◆ Text segment:
In article <1989Sep13.032352.10321@agate.berkeley.edu> mwm@eris.berkeley.edu (Mike (I'll think of something yet) Meyer) writes:
>As a general rule, serious applications should never use the random
>number generator provided with a language...
>"The Art of Computer Programming" vol.  2 - "Seminumerical Algorithms"
>- is the canonical reference,

Well, I find Knuth pretty tough sledding.  I'm not sure one can make
such a "general rule."  One advantage of a language's included generator
is that it is (usually) fast.  A trick recommended by the authors of
_Numerical Recipes_ (in addition to their own, portable generators) is to
"scramble " your generator by calling it twice;  the first time is
used as an index to an array of numbers from the generator.  In ARexx
this might be:

if (firsttime) then		/* Initialize table. */
do i=1 to 97			/* Exact value 97 is unimportant. */
   table.i = randu()		/* Fill table with random values. */
end
j = random(1, 97)		/* Random index into table. */
returnvalue = table.j		/* Return that table location. */
table.j = randu()		/* Refill table entry. */
return returnvalue

NumRecs says that this should do well unless your generator is a real botch.

Steve Walton, normally ecphssrw@afws.csun.edu
[Anyone know of a Unix guru willing to work at CSUN?]

mwm@eris.berkeley.edu (Mike (I'll think of something yet) Meyer) (09/22/89)

In article <12003@cit-vax.Caltech.Edu> walton@tybalt.caltech.edu.UUCP (Steve Walton) writes:
<In article <1989Sep13.032352.10321@agate.berkeley.edu> mwm@eris.berkeley.edu (Mike (I'll think of something yet) Meyer) writes:
<>As a general rule, serious applications should never use the random
<>number generator provided with a language...

◆ Problem to work on:
According to the forum thread on random number generators, what advantage does a language's included generator usually have? Please answer in a few words.

◆ Excerpted data:
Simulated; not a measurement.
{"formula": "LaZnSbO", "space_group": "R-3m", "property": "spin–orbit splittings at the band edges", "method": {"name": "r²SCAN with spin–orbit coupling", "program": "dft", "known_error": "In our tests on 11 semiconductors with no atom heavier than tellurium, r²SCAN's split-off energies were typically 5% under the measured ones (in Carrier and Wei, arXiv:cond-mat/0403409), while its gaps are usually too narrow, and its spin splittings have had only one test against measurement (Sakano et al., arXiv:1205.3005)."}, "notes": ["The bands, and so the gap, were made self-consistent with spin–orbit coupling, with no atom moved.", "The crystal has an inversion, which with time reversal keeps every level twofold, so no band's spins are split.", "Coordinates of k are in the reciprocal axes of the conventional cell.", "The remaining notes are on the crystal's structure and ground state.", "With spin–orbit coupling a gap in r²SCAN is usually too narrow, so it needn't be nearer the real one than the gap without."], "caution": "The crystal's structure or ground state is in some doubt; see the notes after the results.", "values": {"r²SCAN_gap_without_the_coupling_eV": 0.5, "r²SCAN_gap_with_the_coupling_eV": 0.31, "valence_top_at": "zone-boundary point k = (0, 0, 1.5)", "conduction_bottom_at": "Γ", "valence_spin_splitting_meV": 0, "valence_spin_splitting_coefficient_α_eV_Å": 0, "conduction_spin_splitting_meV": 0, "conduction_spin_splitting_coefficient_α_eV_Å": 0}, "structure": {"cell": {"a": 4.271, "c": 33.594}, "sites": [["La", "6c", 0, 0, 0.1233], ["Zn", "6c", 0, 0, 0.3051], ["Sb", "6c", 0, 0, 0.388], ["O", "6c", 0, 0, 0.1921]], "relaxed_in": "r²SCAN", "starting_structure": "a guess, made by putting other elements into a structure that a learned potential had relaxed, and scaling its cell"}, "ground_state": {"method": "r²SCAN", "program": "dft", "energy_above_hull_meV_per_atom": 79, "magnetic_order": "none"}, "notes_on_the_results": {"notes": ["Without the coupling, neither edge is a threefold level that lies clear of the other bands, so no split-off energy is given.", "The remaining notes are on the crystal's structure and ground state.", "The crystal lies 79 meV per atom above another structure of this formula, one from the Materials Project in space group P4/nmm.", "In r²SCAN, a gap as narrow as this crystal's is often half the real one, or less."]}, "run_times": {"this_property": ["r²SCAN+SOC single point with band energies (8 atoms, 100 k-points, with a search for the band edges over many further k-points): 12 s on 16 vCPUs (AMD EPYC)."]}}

==

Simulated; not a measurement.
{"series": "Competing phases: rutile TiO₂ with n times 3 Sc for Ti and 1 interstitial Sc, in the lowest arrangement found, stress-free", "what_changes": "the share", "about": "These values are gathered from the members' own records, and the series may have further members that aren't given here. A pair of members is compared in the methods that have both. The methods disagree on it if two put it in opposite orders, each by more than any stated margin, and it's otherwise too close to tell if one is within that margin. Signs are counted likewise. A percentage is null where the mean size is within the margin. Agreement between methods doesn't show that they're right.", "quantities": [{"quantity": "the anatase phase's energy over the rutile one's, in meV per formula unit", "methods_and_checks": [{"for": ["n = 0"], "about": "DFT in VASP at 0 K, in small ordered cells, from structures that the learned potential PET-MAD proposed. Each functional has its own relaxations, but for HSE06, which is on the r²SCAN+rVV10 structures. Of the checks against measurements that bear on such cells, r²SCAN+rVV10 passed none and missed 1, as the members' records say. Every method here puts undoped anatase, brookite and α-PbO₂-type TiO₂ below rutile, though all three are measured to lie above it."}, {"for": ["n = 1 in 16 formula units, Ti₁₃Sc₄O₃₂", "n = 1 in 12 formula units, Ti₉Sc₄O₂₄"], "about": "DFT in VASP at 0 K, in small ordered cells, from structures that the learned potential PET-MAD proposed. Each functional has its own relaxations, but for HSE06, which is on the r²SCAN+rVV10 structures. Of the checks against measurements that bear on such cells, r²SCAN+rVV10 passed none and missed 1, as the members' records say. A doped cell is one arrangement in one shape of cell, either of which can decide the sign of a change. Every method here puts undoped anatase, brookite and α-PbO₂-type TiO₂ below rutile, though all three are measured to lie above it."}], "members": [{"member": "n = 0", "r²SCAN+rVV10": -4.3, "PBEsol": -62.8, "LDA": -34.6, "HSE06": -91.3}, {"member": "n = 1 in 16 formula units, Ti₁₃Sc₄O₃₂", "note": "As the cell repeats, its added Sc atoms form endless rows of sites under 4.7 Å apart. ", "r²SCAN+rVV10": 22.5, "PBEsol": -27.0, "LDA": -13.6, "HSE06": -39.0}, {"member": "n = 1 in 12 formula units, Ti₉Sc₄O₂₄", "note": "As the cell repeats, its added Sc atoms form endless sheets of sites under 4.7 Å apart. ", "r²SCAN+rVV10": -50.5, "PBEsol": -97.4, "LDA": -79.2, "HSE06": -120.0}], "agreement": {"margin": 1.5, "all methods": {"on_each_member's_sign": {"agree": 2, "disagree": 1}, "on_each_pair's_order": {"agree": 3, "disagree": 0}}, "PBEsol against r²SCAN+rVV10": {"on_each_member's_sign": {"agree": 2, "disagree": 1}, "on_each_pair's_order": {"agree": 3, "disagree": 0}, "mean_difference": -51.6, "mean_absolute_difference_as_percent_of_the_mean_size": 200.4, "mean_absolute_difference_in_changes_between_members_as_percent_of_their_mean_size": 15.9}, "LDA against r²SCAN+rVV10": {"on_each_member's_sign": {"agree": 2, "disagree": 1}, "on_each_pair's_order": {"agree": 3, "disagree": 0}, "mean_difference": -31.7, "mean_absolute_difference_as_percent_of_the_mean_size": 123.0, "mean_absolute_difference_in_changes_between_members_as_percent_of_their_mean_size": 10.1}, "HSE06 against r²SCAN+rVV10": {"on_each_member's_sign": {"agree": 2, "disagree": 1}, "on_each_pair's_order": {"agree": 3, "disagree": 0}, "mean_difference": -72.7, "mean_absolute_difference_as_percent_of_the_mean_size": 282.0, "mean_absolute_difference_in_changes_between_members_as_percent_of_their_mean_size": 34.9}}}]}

...

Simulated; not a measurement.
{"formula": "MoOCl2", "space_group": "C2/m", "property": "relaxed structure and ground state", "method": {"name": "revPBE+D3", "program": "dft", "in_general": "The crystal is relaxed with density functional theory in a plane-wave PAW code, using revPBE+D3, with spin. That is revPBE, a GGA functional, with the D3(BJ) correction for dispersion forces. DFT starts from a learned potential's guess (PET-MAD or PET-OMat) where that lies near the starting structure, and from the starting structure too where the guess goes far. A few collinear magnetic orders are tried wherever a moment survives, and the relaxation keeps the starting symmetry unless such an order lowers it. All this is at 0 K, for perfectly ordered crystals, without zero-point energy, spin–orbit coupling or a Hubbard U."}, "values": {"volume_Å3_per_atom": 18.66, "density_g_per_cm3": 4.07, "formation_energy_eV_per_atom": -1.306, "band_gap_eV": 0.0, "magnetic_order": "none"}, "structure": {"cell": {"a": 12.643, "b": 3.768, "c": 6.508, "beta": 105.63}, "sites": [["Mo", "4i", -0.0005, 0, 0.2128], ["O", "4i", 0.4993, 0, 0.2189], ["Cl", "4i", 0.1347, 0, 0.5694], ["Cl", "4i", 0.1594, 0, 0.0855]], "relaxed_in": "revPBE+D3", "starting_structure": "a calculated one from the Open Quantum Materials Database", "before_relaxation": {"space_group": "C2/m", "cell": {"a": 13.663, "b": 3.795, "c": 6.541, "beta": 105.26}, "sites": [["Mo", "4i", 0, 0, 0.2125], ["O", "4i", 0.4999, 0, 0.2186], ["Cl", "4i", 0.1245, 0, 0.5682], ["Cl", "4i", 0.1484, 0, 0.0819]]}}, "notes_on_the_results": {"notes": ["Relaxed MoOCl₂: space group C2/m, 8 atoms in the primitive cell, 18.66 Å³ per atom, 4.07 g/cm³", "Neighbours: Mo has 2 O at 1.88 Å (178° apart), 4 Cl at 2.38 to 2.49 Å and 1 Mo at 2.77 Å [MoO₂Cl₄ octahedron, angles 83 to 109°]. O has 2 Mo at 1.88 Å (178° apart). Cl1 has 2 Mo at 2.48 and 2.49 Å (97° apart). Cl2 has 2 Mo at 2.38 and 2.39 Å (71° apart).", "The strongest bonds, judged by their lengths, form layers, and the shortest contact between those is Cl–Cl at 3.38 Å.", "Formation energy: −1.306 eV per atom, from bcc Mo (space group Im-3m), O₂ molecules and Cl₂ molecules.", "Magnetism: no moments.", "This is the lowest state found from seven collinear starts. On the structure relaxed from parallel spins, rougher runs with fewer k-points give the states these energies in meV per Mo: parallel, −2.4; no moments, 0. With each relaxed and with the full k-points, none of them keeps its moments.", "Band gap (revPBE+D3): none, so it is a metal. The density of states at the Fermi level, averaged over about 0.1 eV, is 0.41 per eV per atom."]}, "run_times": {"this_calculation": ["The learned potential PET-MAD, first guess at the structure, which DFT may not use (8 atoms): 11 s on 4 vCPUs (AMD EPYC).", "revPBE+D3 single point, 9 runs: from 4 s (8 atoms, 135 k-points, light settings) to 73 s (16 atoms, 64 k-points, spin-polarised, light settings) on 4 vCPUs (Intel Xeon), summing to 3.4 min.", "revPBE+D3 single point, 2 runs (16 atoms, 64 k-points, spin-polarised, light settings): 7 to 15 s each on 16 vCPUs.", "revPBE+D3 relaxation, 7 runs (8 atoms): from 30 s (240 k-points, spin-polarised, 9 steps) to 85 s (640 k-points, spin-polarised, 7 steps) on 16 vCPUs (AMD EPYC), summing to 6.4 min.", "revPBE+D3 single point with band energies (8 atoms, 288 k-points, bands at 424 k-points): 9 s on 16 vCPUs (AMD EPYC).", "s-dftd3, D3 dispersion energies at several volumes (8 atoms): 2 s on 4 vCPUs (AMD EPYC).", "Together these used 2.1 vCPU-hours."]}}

◆ Solution:
It is usually fast.